§ WORK REQUIRED
Repeat the data below word for word.

§ SUPPLIED DATA

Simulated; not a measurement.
{"formula": "Ba3SrY2Sb2O12", "space_group": "R3", "property": "refractive index and optical absorption", "method": {"name": "r²SCAN by independent particles, moved to HSE06's gap, without excitons, local fields, phonons or spin–orbit coupling", "program": "dft", "known_error": "In our tests on 54 crystals with direct gaps over 1.2 eV, it missed the refractive index measured below the gap by 3% on average, while Abbe numbers were about a quarter too high, and absorption near the edge was often only half the measured."}, "notes": ["If p, d or f levels of Sb form a band edge, spin–orbit coupling mixes them, which can brighten a weak or forbidden transition, though not one that parity forbids.", "The remaining notes are on the crystal's structure and ground state.", "The gap in r²SCAN is typically 20 to 30% too narrow, by our tests."], "values": {"refractive_index_at_long_wavelengths": 1.92, "electronic_permittivity": 3.67, "refractive_index_at_589_nm": 1.95, "refractive_index_at_589_nm_by_polarisation": {"across c": 1.95, "along c": 1.94}, "birefringence_at_long_wavelengths": 0.008, "birefringence_at_589_nm": 0.009, "abbe_number": 47, "onset_of_direct_absorption_at_1_per_μm_eV": 6.21, "onset_above_band_gap_eV": 0.49, "onset_of_direct_absorption_at_10_per_μm_eV": 6.67, "direct_absorption_at_589_nm_per_μm": 0, "efficiency_of_an_ideal_solar_cell_0.5_μm_thick_by_direct_absorption_percent": 0.0}, "structure": {"cell": {"a": 5.944, "c": 28.988}, "sites": [["Ba", "3a", 0, 0, 0], ["Ba", "3a", 0, 0, 0.2497], ["Ba", "3a", 0, 0, 0.4997], ["Sr", "3a", 0, 0, 0.7484], ["Y", "3a", 0, 0, 0.3754], ["Y", "3a", 0, 0, 0.874], ["Sb", "3a", 0, 0, 0.1241], ["Sb", "3a", 0, 0, 0.6252], ["O", "9b", 0.0187, 0.5349, 0.2522], ["O", "9b", 0.0213, 0.5629, 0.7515], ["O", "9b", 0.1404, 0.3517, 0.8301], ["O", "9b", 0.1499, 0.3545, 0.3319]], "relaxed_in": "r²SCAN", "starting_structure": "a calculated one from the Materials Project"}, "ground_state": {"method": "r²SCAN", "program": "dft", "energy_above_hull_meV_per_atom": 9, "magnetic_order": "none"}, "notes_on_the_results": {"notes": ["Every transition is moved up by 0.96 eV, which makes the least direct gap 5.75 eV, as in HSE06. The band gap in HSE06 is 5.72 eV, and without phonons nothing is absorbed between the two.", "The transition across r²SCAN's least direct gap, at Γ, is forbidden or nearly so: its Kane energy 2|p|²/m is under 0.01 eV. The first transition at that point whose mean Kane energy is 1 eV or more lies 0.48 eV higher.", "Direct absorption that is under 1 per μm, but can still matter in a thick piece, begins at the least direct gap of 5.75 eV.", "The polarisations' onsets lie close together: their spread, from where one reaches 1 per μm to where all do, is 0.03 eV.", "Up to 13 eV, the mean ε₂, smoothed, has peaks of 5.4 at 7.8 eV and 5.1 at 10.0 eV.", "The onsets share the error of HSE06's gap. In our tests on crystals other than halides to which it gave 4 to 6 eV, HSE06 missed 14 measured band gaps by 0.4 eV on average, nearly always too narrow, and 28 edges of absorption by as much, either way.", "The remaining notes are on the crystal's structure and ground state.", "The crystal's relaxation began in space group P1 with 20 atoms in the primitive cell, and ended within 0.03 Å of the higher symmetry of space group R3."]}, "run_times": {"this_property": ["HSE06 single point with band energies (20 atoms, 24 k-points, bands at 5 k-points): 57 s on 16 vCPUs (Intel Xeon).", "r²SCAN single point with independent-particle optics, 2 runs (20 atoms, 60 k-points): 21 s (1 k-point for the optics, 69 empty bands) and 5.8 min (93 empty bands) on 16 vCPUs (AMD EPYC).", "Together these used 1.9 vCPU-hours."]}}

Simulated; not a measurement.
{"formula": "In2SeS2", "space_group": "I4_1md", "property": "second-order optical susceptibility", "method": {"name": "r²SCAN perturbation theory to third order, for the electrons at low frequency with the ions held, on the structure from r²SCAN+rVV10", "program": "The DFT code, with our own scripts for the figures over directions", "known_error": "In our tests on 17 crystals with gaps over 1.5 eV in r²SCAN, a main entry was typically 15% from the one measured with infrared light and at worst 3 times it, in NaNO₂, and small entries were far rougher."}, "notes": ["The response has local fields but no excitons, and keeps r²SCAN's own gap, which is about 2.2 eV on its k-mesh, though a mesh can miss the band edges.", "d is half of χ⁽²⁾, in Voigt's notation with x, y and z along a, b and c. Symmetry, and Kleinman's at low frequency, gives the entries that aren't listed, and all change sign in the inverted crystal.", "A powder's d is Kurtz and Perry's root mean square over orientations, which ignores phase matching. The largest d is a size, without its sign.", "The remaining notes are on the crystal's structure and ground state.", "The gap in r²SCAN+rVV10 is typically 20 to 30% too narrow, by our tests."], "structure": {"cell": {"a": 7.324, "c": 11.245}, "sites": [["In", "8b", 0, 0.234, 0], ["Se", "4a", 0, 0, 0.6066], ["S", "8b", 0, 0.2499, 0.2194]], "relaxed_in": "r²SCAN+rVV10", "starting_structure": "a calculated one, made by putting other elements into a structure from the Materials Project or the Crystallography Open Database and relaxing it with the learned potential PET-OMat"}, "values": {"powder_d_pm_per_V": 3.98, "largest_d_with_pump_and_harmonic_polarised_alike_pm_per_V": 9.77, "light_polarised_for_that_d": "along c", "d_pm_per_V": {"d33": 9.77, "d31": -1.54}, "refractive_indices_for_light_polarised": {"across c": 2.208, "along c": 2.152}, "miller_ratio_pm_per_V": 0.073}, "ground_state": {"method": "r²SCAN+rVV10", "program": "dft", "energy_above_hull_meV_per_atom": 70, "magnetic_order": "none"}, "notes_on_the_results": {"notes": ["Miller's ratio is the powder's d over the cube of the mean linear susceptibility. The run bounds its own numerical error at 0.03 pm/V in an entry of d."]}, "run_times": {"this_property": ["r²SCAN DFPT Raman tensors and χ⁽²⁾ with their ground state (10 atoms, 4×4×4 k-mesh, further k-points of its own for the field's response): 87 s on 16 vCPUs (AMD EPYC)."]}}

§ REPLY TO THE TASK
Simulated; not a measurement.
{"formula": "Ba3SrY2Sb2O12", "space_group": "R3", "property": "refractive index and optical absorption", "method": {"name": "r²SCAN by independent particles, moved to HSE06's gap, without excitons, local fields, phonons or spin–orbit coupling", "program": "dft", "known_error": "In our tests on 54 crystals with direct gaps over 1.2 eV, it missed the refractive index measured below the gap by 3% on average, while Abbe numbers were about a quarter too high, and absorption near the edge was often only half the measured."}, "notes": ["If p, d or f levels of Sb form a band edge, spin–orbit coupling mixes them, which can brighten a weak or forbidden transition, though not one that parity forbids.", "The remaining notes are on the crystal's structure and ground state.", "The gap in r²SCAN is typically 20 to 30% too narrow, by our tests."], "values": {"refractive_index_at_long_wavelengths": 1.92, "electronic_permittivity": 3.67, "refractive_index_at_589_nm": 1.95, "refractive_index_at_589_nm_by_polarisation": {"across c": 1.95, "along c": 1.94}, "birefringence_at_long_wavelengths": 0.008, "birefringence_at_589_nm": 0.009, "abbe_number": 47, "onset_of_direct_absorption_at_1_per_μm_eV": 6.21, "onset_above_band_gap_eV": 0.49, "onset_of_direct_absorption_at_10_per_μm_eV": 6.67, "direct_absorption_at_589_nm_per_μm": 0, "efficiency_of_an_ideal_solar_cell_0.5_μm_thick_by_direct_absorption_percent": 0.0}, "structure": {"cell": {"a": 5.944, "c": 28.988}, "sites": [["Ba", "3a", 0, 0, 0], ["Ba", "3a", 0, 0, 0.2497], ["Ba", "3a", 0, 0, 0.4997], ["Sr", "3a", 0, 0, 0.7484], ["Y", "3a", 0, 0, 0.3754], ["Y", "3a", 0, 0, 0.874], ["Sb", "3a", 0, 0, 0.1241], ["Sb", "3a", 0, 0, 0.6252], ["O", "9b", 0.0187, 0.5349, 0.2522], ["O", "9b", 0.0213, 0.5629, 0.7515], ["O", "9b", 0.1404, 0.3517, 0.8301], ["O", "9b", 0.1499, 0.3545, 0.3319]], "relaxed_in": "r²SCAN", "starting_structure": "a calculated one from the Materials Project"}, "ground_state": {"method": "r²SCAN", "program": "dft", "energy_above_hull_meV_per_atom": 9, "magnetic_order": "none"}, "notes_on_the_results": {"notes": ["Every transition is moved up by 0.96 eV, which makes the least direct gap 5.75 eV, as in HSE06. The band gap in HSE06 is 5.72 eV, and without phonons nothing is absorbed between the two.", "The transition across r²SCAN's least direct gap, at Γ, is forbidden or nearly so: its Kane energy 2|p|²/m is under 0.01 eV. The first transition at that point whose mean Kane energy is 1 eV or more lies 0.48 eV higher.", "Direct absorption that is under 1 per μm, but can still matter in a thick piece, begins at the least direct gap of 5.75 eV.", "The polarisations' onsets lie close together: their spread, from where one reaches 1 per μm to where all do, is 0.03 eV.", "Up to 13 eV, the mean ε₂, smoothed, has peaks of 5.4 at 7.8 eV and 5.1 at 10.0 eV.", "The onsets share the error of HSE06's gap. In our tests on crystals other than halides to which it gave 4 to 6 eV, HSE06 missed 14 measured band gaps by 0.4 eV on average, nearly always too narrow, and 28 edges of absorption by as much, either way.", "The remaining notes are on the crystal's structure and ground state.", "The crystal's relaxation began in space group P1 with 20 atoms in the primitive cell, and ended within 0.03 Å of the higher symmetry of space group R3."]}, "run_times": {"this_property": ["HSE06 single point with band energies (20 atoms, 24 k-points, bands at 5 k-points): 57 s on 16 vCPUs (Intel Xeon).", "r²SCAN single point with independent-particle optics, 2 runs (20 atoms, 60 k-points): 21 s (1 k-point for the optics, 69 empty bands) and 5.8 min (93 empty bands) on 16 vCPUs (AMD EPYC).", "Together these used 1.9 vCPU-hours."]}}

Simulated; not a measurement.
{"formula": "In2SeS2", "space_group": "I4_1md", "property": "second-order optical susceptibility", "method": {"name": "r²SCAN perturbation theory to third order, for the electrons at low frequency with the ions held, on the structure from r²SCAN+rVV10", "program": "The DFT code, with our own scripts for the figures over directions", "known_error": "In our tests on 17 crystals with gaps over 1.5 eV in r²SCAN, a main entry was typically 15% from the one measured with infrared light and at worst 3 times it, in NaNO₂, and small entries were far rougher."}, "notes": ["The response has local fields but no excitons, and keeps r²SCAN's own gap, which is about 2.2 eV on its k-mesh, though a mesh can miss the band edges.", "d is half of χ⁽²⁾, in Voigt's notation with x, y and z along a, b and c. Symmetry, and Kleinman's at low frequency, gives the entries that aren't listed, and all change sign in the inverted crystal.", "A powder's d is Kurtz and Perry's root mean square over orientations, which ignores phase matching. The largest d is a size, without its sign.", "The remaining notes are on the crystal's structure and ground state.", "The gap in r²SCAN+rVV10 is typically 20 to 30% too narrow, by our tests."], "structure": {"cell": {"a": 7.324, "c": 11.245}, "sites": [["In", "8b", 0, 0.234, 0], ["Se", "4a", 0, 0, 0.6066], ["S", "8b", 0, 0.2499, 0.2194]], "relaxed_in": "r²SCAN+rVV10", "starting_structure": "a calculated one, made by putting other elements into a structure from the Materials Project or the Crystallography Open Database and relaxing it with the learned potential PET-OMat"}, "values": {"powder_d_pm_per_V": 3.98, "largest_d_with_pump_and_harmonic_polarised_alike_pm_per_V": 9.77, "light_polarised_for_that_d": "along c", "d_pm_per_V": {"d33": 9.77, "d31": -1.54}, "refractive_indices_for_light_polarised": {"across c": 2.208, "along c": 2.152}, "miller_ratio_pm_per_V": 0.073}, "ground_state": {"method": "r²SCAN+rVV10", "program": "dft", "energy_above_hull_meV_per_atom": 70, "magnetic_order": "none"}, "notes_on_the_results": {"notes": ["Miller's ratio is the powder's d over the cube of the mean linear susceptibility. The run bounds its own numerical error at 0.03 pm/V in an entry of d."]}, "run_times": {"this_property": ["r²SCAN DFPT Raman tensors and χ⁽²⁾ with their ground state (10 atoms, 4×4×4 k-mesh, further k-points of its own for the field's response): 87 s on 16 vCPUs (AMD EPYC)."]}}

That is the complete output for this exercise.